In this tutorial we shall find the integral of inverse sine squared function, and it is another important integration. To evaluate this integral we first use the method of substitution and then we use integration by parts.

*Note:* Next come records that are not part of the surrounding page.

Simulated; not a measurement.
{"formula": "LaY7O12", "space_group": "I2_12_12_1", "property": "piezoelectric response", "method": {"name": "r²SCAN, from the Berry phases and stresses of strained cells, the Born charges and the vibrations at Γ, at 0 K", "program": "dft", "known_error": "In our tests of r²SCAN on three crystals like wurtzite, d₃₃ was 2 to 20% from the measured one, and a soft crystal's coefficients, or those whose electrons' and atoms' parts largely cancel, can be much further off."}, "notes": ["The coefficients are the independent ones of one domain, in Voigt's notation, with x along a and y in the plane of a and b. e is for a held strain, and d for a free crystal.", "The remaining notes are on the crystal's structure and ground state.", "The gap in r²SCAN is typically 20 to 30% too narrow, by our tests."], "caution": "Some of these results are doubtful; see the notes after them.", "structure": {"cell": {"a": 10.697, "b": 10.707, "c": 10.721}, "sites": [["La", "4c", 0, 0.25, 0.2214], ["Y", "4a", 0.2852, 0, 0.25], ["Y", "4a", 0.7786, 0, 0.25], ["Y", "4b", 0.25, 0.214, 0], ["Y", "4b", 0.25, 0.7178, 0], ["Y", "4c", 0, 0.25, 0.7172], ["Y", "8d", 0.0025, 0.4989, 0.9955], ["O", "8d", 0.0977, 0.141, 0.869], ["O", "8d", 0.104, 0.3658, 0.3765], ["O", "8d", 0.1289, 0.4001, 0.6432], ["O", "8d", 0.1335, 0.0897, 0.134], ["O", "8d", 0.1394, 0.1305, 0.5988], ["O", "8d", 0.146, 0.3711, 0.0971]], "relaxed_in": "r²SCAN", "starting_structure": "a guess, made by putting other elements into another crystal's structure, and relaxing or resizing it with learned potentials"}, "values": {"largest_longitudinal_e_C_per_m2": 0.07, "largest_longitudinal_d_pC_per_N": 0.5, "largest_shear_d_pC_per_N": 1.0, "size_of_hydrostatic_d_pC_per_N": 0.0, "largest_longitudinal_g_mV_m_per_N": 4.2, "largest_thickness_coupling_k2_percent": 0.0, "largest_shear_thickness_coupling_k2_percent": 0.1, "largest_clamped_film_e31f_C_per_m2": 0.07, "largest_harvesting_figure_GPa": 0.0, "e_C_per_m2": {"e14": 0.07, "e25": 0.06, "e36": 0.05}, "d_pC_per_N": {"d14": 1.1, "d25": 0.8, "d36": 0.7}, "elastic_constants_GPa": {"C11": 212, "C12": 109, "C13": 110, "C22": 211, "C23": 110, "C33": 215, "C44": 67.1, "C55": 69.8, "C66": 70.3}}, "ground_state": {"method": "r²SCAN", "program": "dft", "energy_above_hull_meV_per_atom": 13, "magnetic_order": "none"}, "notes_on_the_results": {"notes": ["The longitudinal e is largest in size along (x, y, z) = (0.58, 0.58, 0.58), at +0.07 C/m². Of that, −0.03 comes from the electrons with the atoms held, and +0.10 from the atoms' shifts, to which the vibration at 301 cm⁻¹ (92% O, by kinetic energy) gives +0.05.", "A plate's most nearly longitudinal thickness vibration has a coupling k² of under 0.1%, however the plate is cut. A shear thickness vibration's k² is up to 0.1%, with the normal along (x, y, z) = (0.71, 0.71, 0.00). Its motion is along (x, y, z) = (0.00, 0.00, 1.00), with an e of 0.06 C/m² in size and a stiffness at zero field of 68.4 GPa. The static permittivity along that normal is 13.4.", "In a film that its substrate holds in the plane, the transverse coefficient e₃₁,f, which is the charge on its faces for a stretch in the plane, is up to 0.07 C/m² in size, with the film's normal along (x, y, z) = (0.74, 0.48, 0.48). With that normal, e₃₁,f is −0.07 C/m² for a stretch along (x, y, z) = (−0.03, −0.69, 0.73), against −0.03 for one across that. Of the −0.07, +0.02 comes from the electrons with the atoms held, and −0.09 from the atoms' shifts, which follow the vibration at 299 cm⁻¹ (88% O and 11% Y, by kinetic energy). The harvesting figure e₃₁,f²/ε is under 0.1 GPa.", "In size, the largest longitudinal d is 0.5 pC/N, along (x, y, z) = (0.58, 0.58, 0.58). The largest voltage coefficient g of a plate with electrodes on its faces, which is d over the free crystal's permittivity, both along its normal, is 4.2 mV m/N, along (x, y, z) = (0.58, 0.58, 0.58). The largest shear coefficient of any cut is 1.0 pC/N in size, with the field along a, and the shear in the plane normal to the field. The crystal isn't polar, so an equal pressure on all sides gives no polarisation.", "No total e here reaches 0.1 C/m², and two programs' values can differ by 0.02 C/m², so e and the figures that follow from it are rough."]}, "run_times": {"this_property": ["r²SCAN DFPT Γ-point phonons, permittivity and Born charges with their ground state (40 atoms, 3×3×3 k-mesh, further k-points of its own for the field's response): 5.1 min on 16 vCPUs (AMD EPYC).", "r²SCAN single point with Berry-phase polarisation (40 atoms, 3×3×3 k-mesh): 5.3 min on 4 vCPUs (AMD EPYC).", "r²SCAN single point with Berry-phase polarisation, 6 runs (40 atoms, 3×3×3 k-mesh): 1.9 to 2.3 min each on 16 vCPUs (AMD EPYC), summing to 12 min.", "Together these used 5.0 vCPU-hours."]}}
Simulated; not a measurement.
{"formula": "TiFeCoGa", "space_group": "F-43m", "property": "relaxed structure and formation energy", "method": {"name": "r²SCAN", "program": "dft", "known_error": "On alloys and other crystals with few anions or none in our tests, it missed measured formation enthalpies by 0.05 eV per atom and volumes by 1.5% on average. Its competing phases and elements may have used one too. Put on one zero, their energies agreed within 0.13 meV per atom in nine of ten, but about one magnetic run in fifty ended in another state."}, "notes": ["A learned potential took the relaxation's first steps, and DFT finished it. No distortion of lower symmetry was looked for, except any that an order of spins or orbitals brings, so the crystal may be unstable against one.", "The hull is built from a list of measured and predicted phases of these elements, in the same method. Most of those were relaxed by a learned potential and then loosely by DFT, which in a few left the potential's cell as it was.", "In our tests the cohesive energies of 22 transition metals missed by 0.4 eV per atom on average, and a compound carries its elements' errors in proportion.", "Our list of phases has no other structure of this formula, so none was compared.", "The relaxed crystal is itself among the listed phases, one from the Materials Project.", "r²SCAN puts the magnetic metals Cr, Fe and Co too low in energy beside many of their compounds, so one that has been made can seem unstable, most of all where that element is among its competing phases. In our tests, the formation energies of CoSb, Co₂P, Zr₂Co, HfCo₂, FeGe, FeSi and Cr₃Si lay about 0.1 to 0.2 eV per atom above measured ones, but those of Pt's alloys with Cr or Fe (CrPt₃, FePt, FePt₃ and Fe₃Pt) lay about as far below.", "In an intermetallic compound, boride, carbide or silicide of a transition metal, the gap in r²SCAN can be too wide as well as too narrow."], "caution": "Some of these results are doubtful; see the notes after them.", "structure": {"cell": {"a": 5.758}, "sites": [["Ti", "4a", 0, 0, 0], ["Fe", "4c", 0.25, 0.25, 0.25], ["Co", "4d", 0.75, 0.75, 0.75], ["Ga", "4b", 0.5, 0.5, 0.5]], "relaxed_in": "r²SCAN", "before_relaxation": {"source": "a calculated one from the Materials Project", "space_group": "F-43m", "cell": {"a": 5.759}, "sites": [["Ti", "4a", 0, 0, 0], ["Fe", "4c", 0.25, 0.25, 0.25], ["Co", "4d", 0.75, 0.75, 0.75], ["Ga", "4b", 0.5, 0.5, 0.5]]}}, "values": {"formation_energy_eV_per_atom": -0.356, "energy_above_hull_meV_per_atom": 43, "cohesive_energy_eV_per_atom": 4.58, "band_gap_eV": 0.09, "gap_is_direct": true, "least_direct_gap_eV": 0.09, "density_g_per_cm3": 8.09, "volume_Å3_per_atom": 11.93, "magnetic_order": "none", "dimensions_of_bonding": 3, "is_polar": false, "nearest_neighbours_Å": {"Fe–Ga": 2.49, "Ti–Co": 2.49, "Ti–Fe": 2.49}, "neighbours": {"Ti": "4 Fe at 2.49 Å, 4 Co at 2.49 Å and 6 Ga at 2.88 Å", "Fe": "4 Ti at 2.49 Å, 4 Ga at 2.49 Å and 6 Co at 2.88 Å", "Co": "4 Ti at 2.49 Å, 4 Ga at 2.49 Å and 6 Fe at 2.88 Å", "Ga": "4 Fe at 2.49 Å, 4 Co at 2.49 Å and 6 Ti at 2.88 Å"}, "lowest_mixture_of_other_formulas": [{"formula": "Co2TiGa", "space_group": "Fm-3m", "share_of_atoms": 0.5, "formation_energy_eV_per_atom": -0.509, "structure_is_from": "the Materials Project"}, {"formula": "Ti2Fe3Ga", "space_group": "P6_3/mmc", "share_of_atoms": 0.292, "formation_energy_eV_per_atom": -0.316, "structure_is_by_analogy": true}, {"formula": "Fe3Ga", "space_group": "Pm-3m", "share_of_atoms": 0.139, "formation_energy_eV_per_atom": -0.126, "structure_is_from": "the Materials Project"}, {"formula": "Ti2Ga3", "space_group": "P4/m", "share_of_atoms": 0.069, "formation_energy_eV_per_atom": -0.507, "structure_is_from": "the Materials Project"}], "energy_above_that_mixture_meV_per_atom": 43}, "notes_on_the_results": {"notes": ["With a gap as narrow as this crystal's, r²SCAN can put the wrong valley lowest, as it does in Ge.", "The formation energy is relative to ω-Ti (lower in r²SCAN than its usual form), ferromagnetic bcc Fe, ferromagnetic fcc Co (lower in r²SCAN than its usual form) and α-Ga.", "No lower state came from starting with parallel or opposed spins. The first, coarse run had moments, which died in the relaxation.", "The band gap is direct, at Γ. The conduction bands are as low at a point near k = (0.42, 0, 0), to within 0.01 eV. Here k is in the reciprocal axes of the conventional cell."]}, "run_times": {"relaxation_and_ground_state": ["r²SCAN single point, 3 runs (spin-polarised): from 9 s (4 atoms, 8×8×8 k-mesh, light settings) to 2.4 min (8 atoms, 864 k-points) on 4 vCPUs (AMD EPYC), summing to 3.2 min.", "r²SCAN relaxation, 3 runs (4 atoms): from 19 s (9×9×9 k-mesh, spin-polarised, 6 steps) to 27 s (9×9×9 k-mesh, spin-polarised, 9 steps) on 4 vCPUs (AMD EPYC), summing to 66 s.", "r²SCAN relaxation, 3 runs (8 atoms, spin-polarised): from 21 s (360 k-points, 6 steps) to 66 s (864 k-points, 7 steps) on 16 vCPUs (AMD EPYC), summing to 2.5 min.", "r²SCAN single point, 10 runs (light settings): from 6 s (4 atoms, 9×9×9 k-mesh) to 63 s (16 atoms, 216 k-points, spin-polarised) on 4 vCPUs (AMD EPYC), summing to 3.6 min.", "r²SCAN single point with band energies, 3 runs (4 atoms, 1,024 k-points): from 6 s (bands at 8 k-points) to 7 s (bands at 145 k-points) on 4 vCPUs (AMD EPYC), summing to 19 s.", "Together these used 72 vCPU-minutes."]}}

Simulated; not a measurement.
{"formula": "CaAgTeF", "space_group": "P4/nmm", "property": "phonon spectrum", "method": {"name": "harmonic phonons by finite displacements in r²SCAN", "program": "The DFT code for the forces and phonopy 4.13 for the interpolation, with our own scripts for the force constants and sums", "known_error": "In our tests of r²SCAN on insulators without moments, the highest optical frequency at Γ, without any longitudinal shift, was typically 1.3% from the measured one (91 crystals) and the entropy at 298 K 1.2% (62), with nine in ten within about 6 and 4%, but one soft polar mode was 30% too low."}, "notes": ["The force constants are from frozen waves at 8 distinct wavevectors, on a superlattice that is at least 11 Å across.", "The LO–TO splitting is from Born charges and ε∞ found by perturbation theory with r²SCAN.", "The optical frequencies at Γ are without the shift of the longitudinal modes.", "The sums over the modes are given whether or not the crystal survives to each temperature, and leave out anharmonicity and thermal expansion.", "An instability between the calculated wavevectors could be missed, as could a weak one to a uniform strain.", "The Debye temperature is that of a Debye spectrum with the same mean frequency, and can lie far from the usual one, which rests on the sound waves.", "The dispersion's lines are in the reciprocal axes of the conventional cell, and run from Γ up to the wave that doubles the primitive cell. A point with * is interpolated, which is least sure for the lowest branches, and can make a real mode imaginary. At ζ = 0 the longitudinal modes have their shift for that direction.", "The values leave out spin–orbit coupling.", "The remaining notes are on the crystal's structure and ground state.", "r²SCAN puts Cu's and Ag's filled d levels too high, so such a compound's gap is typically 0.6 to 1.1 eV too narrow, and can close.", "With spin–orbit coupling a gap in r²SCAN is usually too narrow, so it needn't be nearer the real one than the gap without."], "values": {"has_imaginary_modes": false, "highest_frequency_cm-1": 385, "optical_frequencies_at_gamma_cm-1": [51, 51, 71, 71, 72, 100, 100, 108, 115, 115, 128, 128, 163, 163, 213, 214, 214, 225, 269, 269, 279], "highest_longitudinal_frequency_at_gamma_cm-1": 385, "frequencies_at_zone_boundary_cm-1": {"Z": [28, 28, 43, 43, 49, 71, 71, 73, 83, 95, 95, 119, 119, 147, 153, 162, 162, 214, 215, 215, 224, 268, 268, 385], "A": [39, 39, 49, 49, 77, 77, 110, 110, 126, 126, 127, 127, 141, 141, 152, 152, 175, 175, 232, 232, 233, 233, 296, 296], "M": [39, 39, 47, 47, 77, 77, 116, 116, 122, 122, 130, 130, 139, 139, 150, 150, 175, 175, 232, 232, 234, 234, 298, 298], "X": [50, 50, 57, 57, 76, 76, 91, 91, 107, 107, 124, 124, 131, 131, 137, 137, 204, 204, 238, 238, 240, 240, 276, 276], "R": [52, 52, 58, 58, 75, 75, 91, 91, 100, 100, 124, 124, 135, 135, 137, 137, 204, 204, 238, 238, 238, 238, 279, 279]}, "dispersion_cm-1": {"(ζ, 0, 0)": {"ζ = 0": [0, 0, 0, 51, 53, 71, 71, 72, 100, 108, 115, 115, 118, 128, 128, 163, 163, 213, 214, 225, 269, 269, 271, 279], "ζ = 1/8*": [20, 23, 34, 57, 61, 71, 73, 74, 101, 105, 114, 117, 117, 128, 133, 161, 174, 200, 215, 225, 265, 267, 274, 279], "ζ = 1/4*": [36, 42, 49, 67, 70, 71, 73, 96, 99, 108, 109, 118, 123, 127, 138, 155, 185, 195, 218, 227, 256, 260, 268, 285], "ζ = 3/8*": [48, 49, 52, 65, 70, 77, 82, 96, 101, 118, 120, 122, 126, 129, 131, 148, 190, 208, 226, 232, 248, 250, 268, 284], "ζ = 1/2": [50, 50, 57, 57, 76, 76, 91, 91, 107, 107, 124, 124, 131, 131, 137, 137, 204, 204, 238, 238, 240, 240, 276, 276]}, "(ζ, ζ, 0)": {"ζ = 0": [0, 0, 0, 51, 53, 71, 71, 72, 100, 108, 115, 115, 118, 128, 128, 163, 163, 213, 214, 225, 269, 269, 271, 279], "ζ = 1/8*": [26, 31, 46, 55, 70, 74, 76, 76, 103, 107, 111, 117, 118, 128, 136, 168, 174, 194, 210, 226, 258, 263, 276, 284], "ζ = 1/4": [35, 48, 54, 67, 74, 74, 97, 99, 108, 109, 120, 121, 123, 130, 136, 170, 198, 200, 200, 228, 230, 249, 284, 292], "ζ = 3/8*": [38, 49, 50, 53, 75, 78, 112, 113, 114, 117, 125, 129, 133, 137, 139, 162, 186, 193, 223, 225, 230, 239, 293, 295], "ζ = 1/2": [39, 39, 47, 47, 77, 77, 116, 116, 122, 122, 130, 130, 139, 139, 150, 150, 175, 175, 232, 232, 234, 234, 298, 298]}, "(0, 0, ζ)": {"ζ = 0": [0, 0, 0, 51, 51, 71, 71, 72, 100, 100, 110, 115, 115, 128, 161, 163, 163, 213, 214, 214, 225, 269, 269, 385], "ζ = 1/8*": [9, 9, 16, 50, 50, 71, 71, 72, 99, 99, 106, 116, 116, 132, 160, 163, 163, 213, 214, 214, 225, 269, 269, 385], "ζ = 1/4*": [18, 18, 31, 48, 48, 71, 71, 72, 97, 97, 97, 117, 117, 138, 158, 162, 162, 214, 214, 214, 225, 269, 269, 385], "ζ = 3/8*": [25, 25, 43, 45, 45, 71, 71, 73, 88, 96, 96, 119, 119, 144, 155, 162, 162, 214, 214, 214, 224, 268, 268, 385], "ζ = 1/2": [28, 28, 43, 43, 49, 71, 71, 73, 83, 95, 95, 119, 119, 147, 153, 162, 162, 214, 215, 215, 224, 268, 268, 385]}}, "density_of_states": {"bin_width_cm-1": 20, "percent_of_modes": [0, 3, 11, 11, 7, 13, 16, 4, 2, 5, 5, 9, 4, 3, 6, 0, 0, 0, 0, 0]}, "mean_frequency_cm-1": 143, "mean_frequency_by_element_cm-1": {"Ag": 78, "Ca": 164, "Te": 99, "F": 232}, "debye_temperature_of_the_mean_frequency_K": 275, "widest_gap_cm-1": 0, "zero_point_energy_meV_per_atom": 26.7, "vibrational_free_energy_meV_per_atom": {"50 K": 26, "100 K": 20, "200 K": -4, "298 K": -38, "600 K": -189, "1000 K": -448}, "vibrational_entropy_J_per_K_mol_atoms": {"50 K": 5.8, "100 K": 15.3, "200 K": 29.4, "298 K": 38.6, "600 K": 55.6, "1000 K": 68.3}, "isochoric_heat_capacity_J_per_K_mol_atoms": {"50 K": 9.8, "100 K": 17.5, "200 K": 22.4, "298 K": 23.7, "600 K": 24.6, "1000 K": 24.8}, "isochoric_specific_heat_at_298_K_J_per_g_K": 0.322, "mean_on_site_force_constant_N_per_m": {"Ag": 46, "Ca": 71, "Te": 84, "F": 63}, "rms_displacement_along_one_axis_at_298_K_Å": {"Ag": 0.138, "Ca": 0.108, "Te": 0.102, "F": 0.109}, "rms_displacement_along_one_axis_at_0_K_Å": {"Ag": 0.049, "Ca": 0.054, "Te": 0.04, "F": 0.065}, "rms_displacement_by_axis_at_298_K_Å": {"Ag": {"c": 0.142, "perpendicular to c": 0.136}, "Ca": {"c": 0.119, "perpendicular to c": 0.103}, "Te": {"c": 0.1, "perpendicular to c": 0.104}, "F": {"c": 0.109, "perpendicular to c": 0.109}}}, "structure": {"origin_choice": 2, "cell": {"a": 4.147, "c": 9.682}, "sites": [["Ag", "2a", 0.75, 0.25, 0], ["Ca", "2c", 0.25, 0.25, 0.375], ["Te", "2c", 0.25, 0.25, 0.79], ["F", "2b", 0.75, 0.25, 0.5]], "relaxed_in": "r²SCAN", "starting_structure": "a calculated one from the Alexandria database"}, "ground_state": {"method": "r²SCAN", "program": "dft", "energy_above_hull_meV_per_atom": 38, "magnetic_order": "none"}, "notes_on_the_results": {"notes": ["The zone's boundary is listed only where a wave doubles the cell. The softest mode there has 75% of its kinetic energy on Ag and 24% on Te, and moves the atoms mostly perpendicular to c. Ag moves furthest.", "The spectrum has no gap wider than 6 cm⁻¹."]}, "run_times": {"this_property": ["r²SCAN single point, 9 runs (8 atoms, 128 k-points): 12 to 36 s each on 4 vCPUs (Intel Xeon), summing to 4.3 min.", "r²SCAN single point, 23 runs: from 6 s (16 atoms, 64 k-points) to 47 s (32 atoms, 32 k-points) on 16 vCPUs, summing to 9.5 min.", "r²SCAN DFPT permittivity and Born charges with their ground state (8 atoms, 100 k-points, further k-points of its own for the field's response): 71 s on 4 vCPUs (Intel Xeon).", "phonopy, phonon spectrum and thermal properties from given force constants (8 atoms): 1 s on 4 vCPUs (AMD EPYC).", "phonopy, phonon density of states from given force constants (8 atoms): 1 s on 4 vCPUs (AMD EPYC).", "phonopy, phonon dispersion from given force constants (8 atoms): 1 s on 4 vCPUs (AMD EPYC).", "Together these used 2.9 vCPU-hours."]}}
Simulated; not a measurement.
{"formula": "MnAmOTe2", "space_group": "C2/m", "property": "magnetic ground state among collinear orders", "method": {"name": "r²SCAN", "program": "dft", "known_error": "On compounds of Ce, Yb and the actinides in our tests, it told rightly whether a magnet has a net moment or is an antiferromagnet in 29 of 41, and gave moments to 30 of 43 that have no magnetic order."}, "notes": ["The moments are spins alone, and a site's is that within a sphere whose radius is about 0.4 of its atom's shortest bond.", "A label such as Mn1 counts that element's sites, in the structure's order.", "The values with spin–orbit coupling rest on a further run, with no atom moved and the spins started along c. All the others leave it out.", "The polarisation is averaged over about 0.1 eV.", "Moments that are too large can reverse the polarisation's sign, as they do in iron.", "Nearly all the compounds of Am from which the hull is built are copies of like elements' compounds, so a missing competing phase is likelier than usual.", "A partly filled 5f shell has several states in r²SCAN, and a calculation can end in one that is up to 0.1 eV per atom above the lowest, with another gap and another ranking of the magnetic orders. In our tests, r²SCAN's volumes for metals with moments on americium ran from 4 to 15% too large. In our tests against measurement, r²SCAN bound trivalent americium too weakly, by about 0.8 eV for each Am atom, and tetravalent by 0.4. So it can make americium divalent where it really isn't.", "The moments on americium are the spins alone, without the orbital moment. In trivalent americium, the usual kind, the orbital moment cancels the spin, so americium may really have no moment.", "The fillings of the 5f orbitals in these states weren't compared, so some of the difference between them may not be a coupling of the spins.", "In our tests r²SCAN made most magnetic metals' net moments too large, a few by over half. A weak moment can be several times too large, and even a large one may not be real.", "DFT can miss strong correlation in the 5f bands of americium, so the real states at the Fermi level may be quite different."], "caution": "Some of these results are doubtful; see the notes after them.", "structure": {"cell": {"a": 12.027, "b": 4.026, "c": 9.255, "beta": 91.71}, "sites": [["Mn", "2a", 0, 0, 0], ["Mn", "2d", 0, 0.5, 0.5], ["Am", "4i", 0.2235, 0, 0.3381], ["O", "4i", 0.3387, 0, 0.55], ["Te", "4i", 0.056, 0, 0.7101], ["Te", "4i", 0.3528, 0, 0.9512]], "relaxed_in": "r²SCAN", "starting_structure": "a guess, made by putting other elements into another crystal's structure, with its cell estimated from like compounds, by learned potentials and a fit to DFT's volumes"}, "values": {"magnetic_order": "ferromagnetic", "kind_of_order_is_decided_in_this_method": true, "net_moment_μB_per_formula_unit": 10.1, "magnetisation_T": 1.05, "site_moments_μB": {"Mn1": 3.81, "Mn2": 3.61, "Am": 5.71, "O": -0.07, "Te1": -0.1, "Te2": -0.19}, "spin_polarisation_at_fermi_level_percent": 92, "with_spin_orbit": {"sizes_of_spin_moments_μB": {"Mn": {"from": 3.64, "to": 3.83}, "Am": 5.49, "Te": 0.13}, "net_spin_moment_μB_per_formula_unit": 9.98}, "without_it_on_the_same_k_points": {"sizes_of_spin_moments_μB": {"Mn": {"from": 3.61, "to": 3.81}, "Am": 5.71, "Te": 0.15}, "net_spin_moment_μB_per_formula_unit": 10.1}, "list_of_orders": [{"order": "parallel spins", "energy_meV_per_magnetic_atom": 0}, {"order": "spins opposed in none of the Am–Mn2 pairs at 3.61 Å, 1/4 of the Am–Am pairs at 3.65 Å, none of the Am–Mn1 pairs at 4.06 Å, half at 5.72 Å, 1/4 of the Am–Am pairs at 6.34 Å and half of the Am–Mn1 pairs at 6.76 Å", "energy_meV_per_magnetic_atom": 52}, {"order": "spins opposed in all of the Am–Mn2 pairs at 3.61 Å, none of the Am–Am pairs at 3.65 Å, none of the Am–Mn1 pairs at 4.06 Å, none at 5.72 Å, none of the Am–Am pairs at 6.34 Å and none of the Am–Mn1 pairs at 6.76 Å", "energy_meV_per_magnetic_atom": 56}, {"order": "Am opposed to Mn (spins opposed in all of the Am–Mn2 pairs at 3.61 Å, none of the Am–Am pairs at 3.65 Å, all of the Am–Mn1 pairs at 4.06 Å, all at 5.72 Å, none of the Am–Am pairs at 6.34 Å and all of the Am–Mn1 pairs at 6.76 Å)", "energy_meV_per_magnetic_atom": 56}, {"order": "spins opposed in none of the Am–Mn2 pairs at 3.61 Å, all of the Am–Am pairs at 3.65 Å, all of the Am–Mn1 pairs at 4.06 Å, all at 5.72 Å, all of the Am–Am pairs at 6.34 Å and all of the Am–Mn1 pairs at 6.76 Å", "energy_meV_per_magnetic_atom": 56}]}, "ground_state": {"method": "r²SCAN", "program": "dft", "energy_above_hull_meV_per_atom": 55}, "notes_on_the_results": {"notes": ["By their coarse meshes of k-points, the list's energies can be several meV off.", "The pairs that Te bridges at over 140° are Am–Te–Am at 6.34 Å (140°); and Am–Te–Mn at 6.76 Å (164°).", "This is the lowest state found from 13 collinear starts. The list's distances and energies, per Mn or Am atom, are from rougher runs with fewer k-points, on the structure relaxed from parallel spins. With the two compared states relaxed and with the full k-points, the best other state (spins opposed in all of the Am–Mn2 pairs at 3.61 Å, none of Am–Am at 3.65 Å, none of Am–Mn1 at 4.06 Å, none at 5.72 Å, none of Am–Am at 6.34 Å and none of Am–Mn1 at 6.76 Å) lies 36 meV per Mn or Am atom higher. The list leaves out further states, from +61 up.", "The best other state, which lay at +56 meV per Mn or Am atom in the rougher runs, has relaxed into a structure that differs from the ground state's by a strain of up to 2.0% and shifts of up to 0.11 Å. A start with parallel spins that is relaxed from there reaches no clearly lower form.", "Spin–orbit coupling takes the ground state's density of states at the Fermi level from 0.71 to 0.93 per eV per atom. So large a change may come from a sharp peak, and is then unreliable."]}}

The integral of inverse sine squared is of the form
$I = \int {{{\left( {{{\sin }^{ – 1}}x} \right)}^2}dx} \,\,\,\,{\text{ – – – }}\left( {\text{i}} \right)$

But $z = {\sin ^{ – 1}}x$ implies that $\sin z = x$, by differentiation $\cos zdz = dx$, so the given integral (i) takes the form
$I = \int {{{\left( {{{\sin }^{ – 1}}x} \right)}^2}dx} = \int {{z^2}\cos zdz}$

Considering ${z^2}$ and $\cos z$ are the first and second functions and using integration by parts, we have
$I = \int {{z^2}\cos zdz} \,\,\,\,{\text{ – – – }}\left( {{\text{ii}}} \right)$

Using the formula for integration by parts, we have
$\int {\left[ {f\left( x \right)g\left( x \right)} \right]dx = f\left( x \right)\int {g\left( x \right)dx – \int {\left[ {\frac{d}{{dx}}f\left( x \right)\int {g\left( x \right)dx} } \right]dx} } }$

Using the formula above, equation (ii) becomes
$\begin{gathered} I = {z^2}\int {\cos zdz – \int {\left[ {\frac{d}{{dz}}{z^2}\int {\cos zdz} } \right]dz} } \\ \Rightarrow I = {z^2}\sin z – 2\int {z\sin zdz} \\ \end{gathered}$

Now again using integration by parts, we have
$\begin{gathered} I = {z^2}\sin z – 2\left[ {z\int {\sin zdz – \int {\left( {\frac{d}{{dz}}z\int {\sin zdz} } \right)dz} } } \right] \\ \Rightarrow I = {z^2}\sin z – 2\left[ {z\left( { – \cos z} \right) – \int {\left( { – \cos z} \right)dz} } \right] \\ \Rightarrow I = {z^2}\sin z – 2\left[ { – z\cos z + \int {\cos zdz} } \right] \\ \Rightarrow I = {z^2}\sin z + 2z\cos z – 2\sin z + c \\ \Rightarrow I = {z^2}\sin z + 2z\sqrt {1 – {{\sin }^2}z} – 2\sin z + c \\ \end{gathered}$

From the above substitution it can be written in the form
$\Rightarrow \int {{{\left( {{{\sin }^{ – 1}}x} \right)}^2}} = x{\left( {{{\sin }^{ – 1}}x} \right)^2} + 2\left( {{{\sin }^{ – 1}}x} \right)\sqrt {1 – {x^2}} – 2x + c$